ONE can never chat for long with Mr. Norton without hearing something of interest, and on the occasion of our last visit to his works he had much to reveal.
The latest novelty is a cylinder which may be used continuously under fairly heavy load and yet remains so cool that one can bear one's hand on the cooling ribs. Naturally, the construction remains a secret, and to the outward eye there is nothing unusual in the design.
A 350 c.c. engine is on the stocks, but the firm have no intention of marketing the machine, at any rate for the present, and it is being built up purely as an experiment. On the other hand, as soon as, time and pressure of business permit, Mr. Norton intends to continue the manufacture of the little two-stroke which appeared on his stand at Olympia, under the name of the Nortonette, as long ago as 1910. The design will be somewhat altered, but the main features will be the same.

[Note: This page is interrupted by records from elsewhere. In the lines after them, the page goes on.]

Computed values

When B1 BaO (001) (16.8 Å slab) is calculated with LAK (remark: doubtful: it includes the strain energy of another functional's geometry), the surface energy is 0.39 J/m^2.
When L12-ordered Fe3Pt (111) (6.5 Å slab) is calculated with MEAM (force field), the surface energy is 2.32 J/m^2.
We ran MACE-MPA-0 (machine-learned potential) on the (010) surface of FeNiB [Ima2] (7.5 Å film) and found that its surface energy is 3.04 J/m^2.
When TaW (010) [Cmmm, no. 65] (4.6 Å slab) is calculated with PET-OMAD-S (machine-learned potential), the surface energy is 2.90 J/m^2.
When AuCu4Al5 (010) [Cm, no. 8] (8.2 Å slab) is calculated with BLYP (remark: doubtful: it includes the strain energy of another functional's geometry), the surface energy is 0.79 J/m^2.
We ran PBEsol on ordered Cd0.5Hg0.5Te (110) [Pmc2_1, no. 26] (8.0 Å slab) and found that its surface energy is 0.18 J/m^2.
When CaCd2P2 (11-20) [P-3m1, no. 164] (4.3 Å slab) is calculated with PET-OMat-S (machine-learned potential), the surface energy is 0.64 J/m^2.
When TiCoSi (010) [Pnma, no. 62] (5.5 Å slab) is calculated with LDA (remark: doubtful: it includes the strain energy of another functional's geometry), the surface energy is 2.93 J/m^2.
We ran PBE+D3 on HgZnSeTe (11-20) [R3m, no. 160] (6.5 Å slab) (remark: doubtful: it includes the strain energy of another functional's geometry) and found that its surface energy is 0.38 J/m^2.
When the (001) surface of PdAu2 [I4/mmm] (5.9 Å film) is calculated with PBE, the surface energy is 0.92 J/m^2.
We ran r2SCAN on MgCdZn2S4 (11-20) [P3m1, no. 156] (5.9 Å slab) (remark: doubtful: it includes the strain energy of another functional's geometry) and found that its surface energy is 0.52 J/m^2.
When θ-TaN (11-20) [P-6m2, no. 187] (10.2 Å slab) is calculated with PBEsol, the surface energy is 3.46 J/m^2.
When V2O5 (010) [Pmmn, no. 59] (5.8 Å slab) is calculated with r2SCAN (remark: doubtful: it includes the strain energy of another functional's geometry), the surface energy is 0.63 J/m^2.
We ran LDA on CsI3 (001) [Pnma, no. 62] (15.1 Å slab) (remark: doubtful: it includes the strain energy of another functional's geometry) and found that its surface energy is 0.14 J/m^2.
We ran EAM (force field) on the (10-11) surface of AgAl [R-3m] (7.7 Å film) and found that its surface energy is 1.05 J/m^2.
We ran MACE-MPA-0+D3(BJ) (machine-learned potential) on the (110) surface of zinc-blende BP [F-43m] (11.2 Å film) and found that its surface energy is 2.22 J/m^2.
We ran PET-OMat-S (machine-learned potential) on the (110) surface of Fe2Co [Cmme] (5.8 Å film) and found that its surface energy is 2.64 J/m^2.
When InGa2Al2As5 (11-20) [R3m, no. 160] (6.1 Å slab) is calculated with LDA, the surface energy is 0.82 J/m^2.
We ran LDA on the (010) surface of HfTiGe2 [Amm2] (3.8 Å film) (remark: doubtful: it includes the strain energy of another functional's geometry) and found that its surface energy is 2.11 J/m^2.
When the (110) surface of galena (PbS) [Fm-3m] (10.6 Å film) is calculated with PBEsol, the surface energy is 0.59 J/m^2.
We ran r2SCAN on SnGe2Se2Te (11-20) [P3m1, no. 156] (6.2 Å slab) (remark: doubtful: it includes the strain energy of another functional's geometry) and found that its surface energy is 0.33 J/m^2.
We ran MACE-MPA-0 (machine-learned potential) on LaAl2Ge2 (11-20) [P-3m1, no. 164] (6.5 Å slab) and found that its surface energy is 0.82 J/m^2.
When the (10-10) surface of NiAs-type MgTe [P63/mmc] (10.9 Å film) is calculated with PBE+D4, the surface energy is 0.65 J/m^2.
We ran PBEsol on Al5PAs3Sb (010) [Imm2, no. 44] (4.1 Å slab) (remark: doubtful: it includes the strain energy of another functional's geometry) and found that its surface energy is 0.65 J/m^2.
- monoclinic Au2SbSr2 (C2/m, no. 12): r2SCAN+rVV10 Im ε_inter at ħω = 3 eV 9.7, Im ε_inter at ħω = 5 eV 5.0
- trigonal BaCaGe2Mg2 (P-3m1, no. 164): r2SCAN meta-GGA reflectivity for light of wavelength 450 nm 47 %, reflectivity for light of wavelength 550 nm 47 %, reflectivity for light of wavelength 633 nm 49 %, reflectivity for light of wavelength 650 nm 48 %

We were lucky enough to see an advance model of the 1915 T.T. type, which is undergoing tests. The frame has a dropped top tube and flush lugs are no longer employed. The engine remains practically the same, but the long exhaust pipe has a tubular expansion chamber welded into it. In the future all Norton frames will be made up with sidecar lugs brazed in, and the finish will probably be in black and gold. A three, or possibly a four-speed, gear box is to be fitted to touring models, and experiments are at present being carried out with various types of gear.